The Nutcracker and the Four Realms is a kind of beautiful mess. While the story is based on E.T.A. Hoffmann’s 1816 story “The Nutcracker and the Mouse King,” this most recent derivative does not feel organic; it feels forced and forged together by too much money and too little plot.
Though I liked the idea of a young girl with an interest in engineering, the integrated cast, and the ballet showcase, surely Disney can produce classic stories with more depth and feeling in ways that reflect their considerable resources.
A-2, PG • Fantasy battles, peril.
Tony Lip (Viggo Mortensen) is a bouncer at the Copacabana in Manhattan in 1962. When the club is closed for renovations, he hears about a job as a chauffeur for Dr. Don Shirley (Oscar-winner Mahershala Ali), who lives above Carnegie Hall. Tony is an uncomplicated man with limited cultural and educational experiences. When he shows up for the job interview at Dr. Shirley’s apartment, he is confused by the African decor and is amazed when Dr. Shirley enters the room dressed as an African chief.
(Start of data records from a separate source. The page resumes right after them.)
Compound, Space group, Functional, Result
LaZn3Ge, "Cmcm, orthorhombic", DFT-r2SCAN, second-order elastic constant C44 66.2 GPa; second-order elastic constant C55 59.6 GPa; second-order elastic constant C66 67.0 GPa
Ba2CaPd3Sb4, "P-4m2, tetragonal", r²SCAN+rVV10, Ba 5d PDOS at E_F (states/eV/Ba atom) 0.24; Ca 3d PDOS at E_F (states/eV/Ca atom) 0.31; Pd 4d PDOS at E_F (states/eV/Pd atom) 0.37; Sb 5s PDOS at E_F (states/eV/Sb atom) 0.025; Sb 5p PDOS at E_F (states/eV/Sb atom) 0.50
CsNpTe2, "P6_3/mmc, hexagonal", r²SCAN+rVV10, Bader volume averaged over Cs sites 40.2 Å³; Bader volume averaged over Np sites 24.3 Å³; Bader volume averaged over Te sites 49.2 Å³
AgBi2NbO6, "P2_1/c, monoclinic", DFT-r2SCAN, nearest-neighbour bond length d(Nb–O) 1.95 Å; nearest-neighbour bond length d(Bi–O) 2.08 Å; nearest-neighbour bond length d(Ag–O) 2.20 Å
LaPt2Ge, Cmcm, DFT-r2SCAN, formation energy -1.1 eV/atom
Al2Ge2O7, P21/c, DFT-r2SCAN, per-atom electron population of the occupied O(2p) states 5.1; DOS-weighted average of E − E_VBM over occupied O 2p states -2.65 eV
YbPdTl, P-62m, DFT-r2SCAN, plasma energy ħω_p 3.22 eV; root-mean-square Fermi velocity 3.23 ×10⁵ m/s; bulk resistivity × electron mean free path 17.7 ×10⁻¹⁶ Ω m²; lowest plasma frequency ω_p 3.19 eV; max. plasma freq. 3.24 eV; product of resistivity and electron mean free path along the most favourable axis 16.7 ×10⁻¹⁶ Ω m²
Nd2ReC2, "Pnma, orthorhombic", DFT-r2SCAN, bare conduction-electron plasma energy E_p 2.42 eV; lowest principal unscreened plasma frequency 1.95 eV; lowest bulk plasmon energy 15.41 eV; solar absorptance of an opaque sample 53 %; visible light transmission (VLT) through a 10 nm film 31 %; spectral extent of optical hyperbolicity 0.00 eV
LaAu2Si, "Cmcm, orthorhombic", DFT-r2SCAN, mean Bader charge on lanthanum atoms 1.63 e; mean Bader charge on gold atoms -0.85 e; mean Bader charge on silicon atoms 0.07 e
Y6AuTe3Se2, C2/m, r²SCAN+rVV10, N(E_F) 0.30 per eV per atom
SrTaSbO6, "P-31c, trigonal", DFT-r2SCAN, conduction-band density-of-states effective mass 2.3 m₀; effective density of states in the conduction band at 300 K 8.9e+19 cm^-3; energy separation to the next conduction band 0.00 eV; effective mass of holes 7.0 m₀; m_dh* 12 m₀; N_V (300 K) 1e+21 cm^-3
SrAgScSe3, "Pnma, orthorhombic", DFT-r2SCAN, volume 24 Å3/atom
BaCr2(P2O7)2, "P-1, triclinic", r²SCAN+U, second-order elastic constant C45 1.2 GPa; second-order elastic constant C46 -0.7 GPa; second-order elastic constant C56 -2.9 GPa
La2MgNi3Sb4, "P-4m2, tetragonal", DFT-r2SCAN, La 5d PDOS at E_F (states/eV/La atom) 0.26; La 4f PDOS at E_F (states/eV/La atom) 0.10; Ni 3d PDOS at E_F (states/eV/Ni atom) 0.49; Sb 5s PDOS at E_F (states/eV/Sb atom) 0.036; Sb 5p PDOS at E_F (states/eV/Sb atom) 0.24
V3Rh4Zn, "Pmma, orthorhombic", DFT-r2SCAN, net magnetization 0.0 μB per atom
Bi2In3S7, "Cmc2_1, orthorhombic", r²SCAN+rVV10, B_0 60 GPa
TlCa2PuCl8, P2/m, r²SCAN+U, per-atom electron population of the occupied Tl(6s) states 2.0; DOS-weighted average of E − E_VBM over occupied Tl 6s states -3.06 eV; per-atom electron population of the occupied Tl(6p) states 0.7; per-atom electron population of the occupied Pu(6d) states 1.7; per-atom electron population of the occupied Pu(5f) states 5.2; DOS-weighted average of E − E_VBM over occupied Pu 5f states -0.67 eV
Ag3SiS4, Pmn21, DFT-r2SCAN, mean Bader charge on silver atoms 0.49 e; mean Bader charge on silicon atoms 2.68 e; mean Bader charge on sulfur atoms -1.04 e
Ca9Ge3N2, P-3m1, DFT-r2SCAN, N(E_F) 0.45 per eV per atom
Ag2Sc2ZrS6, "P-31m, trigonal", DFT-r2SCAN, convex hull distance ΔE_hull 19 meV per atom; E_coh per atom 4.91 eV/atom; density 4.31 g cm⁻³
CuAg14In, Amm2, DFT-r2SCAN, per-atom electron population of the occupied In(5p) states 2.8; band center ε_5p − E_F of occupied In states -3.41 eV
Li3Mg2UO6, "C2/m, monoclinic", DFT-HSE06, maximum magnitude of the atomic-sphere moment μ(U) 0.87 Bohr magnetons
RbBa2BiO, P4/mmm, DFT-HSE06, calculated minimum direct energy gap 0.52 eV; calculated E_gap with SO coupling 0.00 eV
La5Rh2Au5, "C2/m, monoclinic", DFT-r2SCAN, Bader volume averaged over La sites 22.3 Å³; Bader volume averaged over Rh sites 22.3 Å³; Bader volume averaged over Au sites 29.6 Å³
TaNbWMn, "F-43m, cubic", DFT-r2SCAN, Bader volume averaged over Ta sites 15.3 Å³; Bader volume averaged over Nb sites 14.2 Å³; Bader volume averaged over W sites 19.7 Å³; Bader volume averaged over Mn sites 13.7 Å³
La2AgPtO6, "C2/m, monoclinic", DFT-r2SCAN, magnitude of the Ag spin magnetic moment with spin-orbit coupling 0.34 Bohr magnetons
AgC4N3, "Ima2, orthorhombic", r²SCAN+rVV10, shear modulus 4.2 GPa; modulus of elasticity 12.1 GPa; Poisson's ratio 0.43; density 2.77 g cm⁻³; modulus of hydrostatic compression 21.3 GPa; universal anisotropy index (5G_V/G_R + K_V/K_R − 6) 8.7
Y4GeCSb, "Cmcm, orthorhombic", DFT-r2SCAN, band center ε_2p − E_F of occupied C states -2.74 eV; per-atom electron population of the occupied Sb(5s) states 1.5; band center ε_5s − E_F of occupied Sb states -10.16 eV; per-atom electron population of the occupied Sb(5p) states 3.9; band center ε_5p − E_F of occupied Sb states -3.40 eV
Ag2InPaI8, "P-1, triclinic", r²SCAN+rVV10, per-atom electron population of the occupied Pa(5f) states 1.7; DOS-weighted average of E − E_VBM over occupied Pa 5f states -1.86 eV; per-atom electron population of the occupied I(5p) states 5.2; DOS-weighted average of E − E_VBM over occupied I 5p states -2.57 eV
SrLa2S2F4, I4/mmm, GW (G₀W₀@r²SCAN), calculated minimum direct energy gap 3.63 eV; Z factor at the valence band edge 0.78; Z_CBM 0.81; calculated E_gap with SO coupling 3.58 eV; calculated spin-orbit-corrected direct band-gap energy 3.58 eV
NbIrP, P-62m, DFT-r2SCAN, perceptual lightness L* 77; a* 6; b* (CIELAB color) 5; chroma (C*_ab) 8
LaAuInGa, "F-43m, cubic", DFT-r2SCAN, λ at the reflectance dip 420 nm; reflectance at the dip 48 %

Tony tells Dr. Shirley he can drive anything, from dump trucks to snowplows. Dr. Shirley explains that he is a psychologist and musician who is embarking on a two-month concert tour through the Deep South, sponsored by his record label. Tony takes the job. Dr. Shirley’s valet, Amit (Iqbal Theba), hands Tony a green paperback book as he leaves, which is a special motel guide for Negro motorists in the South who are not permitted to stay in whites-only establishments. Things go well at first, with most of the comedy and drama occurring as Tony and Dr. Shirley get to know one another. Tony enlightens Dr. Shirley on the wonders of eating Kentucky Fried Chicken with your fingers; Dr. Shirley helps Tony finesse his diction and letter-writing skills to his wife.
When their car is stopped by cops, Tony hits one of the officers, and the men are thrown in jail. Dr. Shirley calls the one person he knows who can help—Robert F. Kennedy, the attorney general of the United States. Dr. Shirley reprimands Tony for using violence. The musician is ashamed for having to call Kennedy, and his loneliness grows.
Green Book is one of the best films of 2018, with Ali and Mortensen giving brilliant and profound performances, both confronting and challenging their African American and Italian stereotypes at the same time. Director Peter Farrelly’s empathy for the story and ability to draw such striking and nuanced performances from the actors will inspire audiences. This film will surely be remembered during the awards season.
A-3, PG-13 • Racism, suggested sexuality, language, violence.
Lisbeth Salander (Claire Foy)—a Swedish genius and recluse who was sexually and physically abused as a child—is at work, tracking down men who abuse women and exacting vengeance. She is hired by Frans Balder (Stephen Merchant), a computer programmer who developed a program called Firefall that can access the world’s nuclear launch codes for the National Security Agency (NSA). He has come to regret his invention and wants Lisbeth to steal it back so he can destroy it. But a mercenary street gang steals it from her and almost destroys her high-tech loft in the process.
Ed Needham (Lakeith Stanfield) of the NSA tracks down Lisbeth just as the Swedish Security Forces place Balder and his son, August (Christopher Convery), into a safe house while they try to track down Firefall. When Lisbeth’s estranged sister, Camilla (Sylvia Hoeks), along with an international crime syndicate, become involved, this cat-and-mouse action thriller amps up the tension.
For this reviewer, The Girl in the Spider’s Web lacks heart and compassion, choosing action over development of the flawed characters fans have come to love. Seeing Foy very competently play the vengeful, caring, and scarred Lisbeth is startling because we are used to her as the most elegant and refined Queen Elizabeth II in Netflix’s The Crown.
Not yet rated, R • Child abuse, extreme violence, language, brief nudity.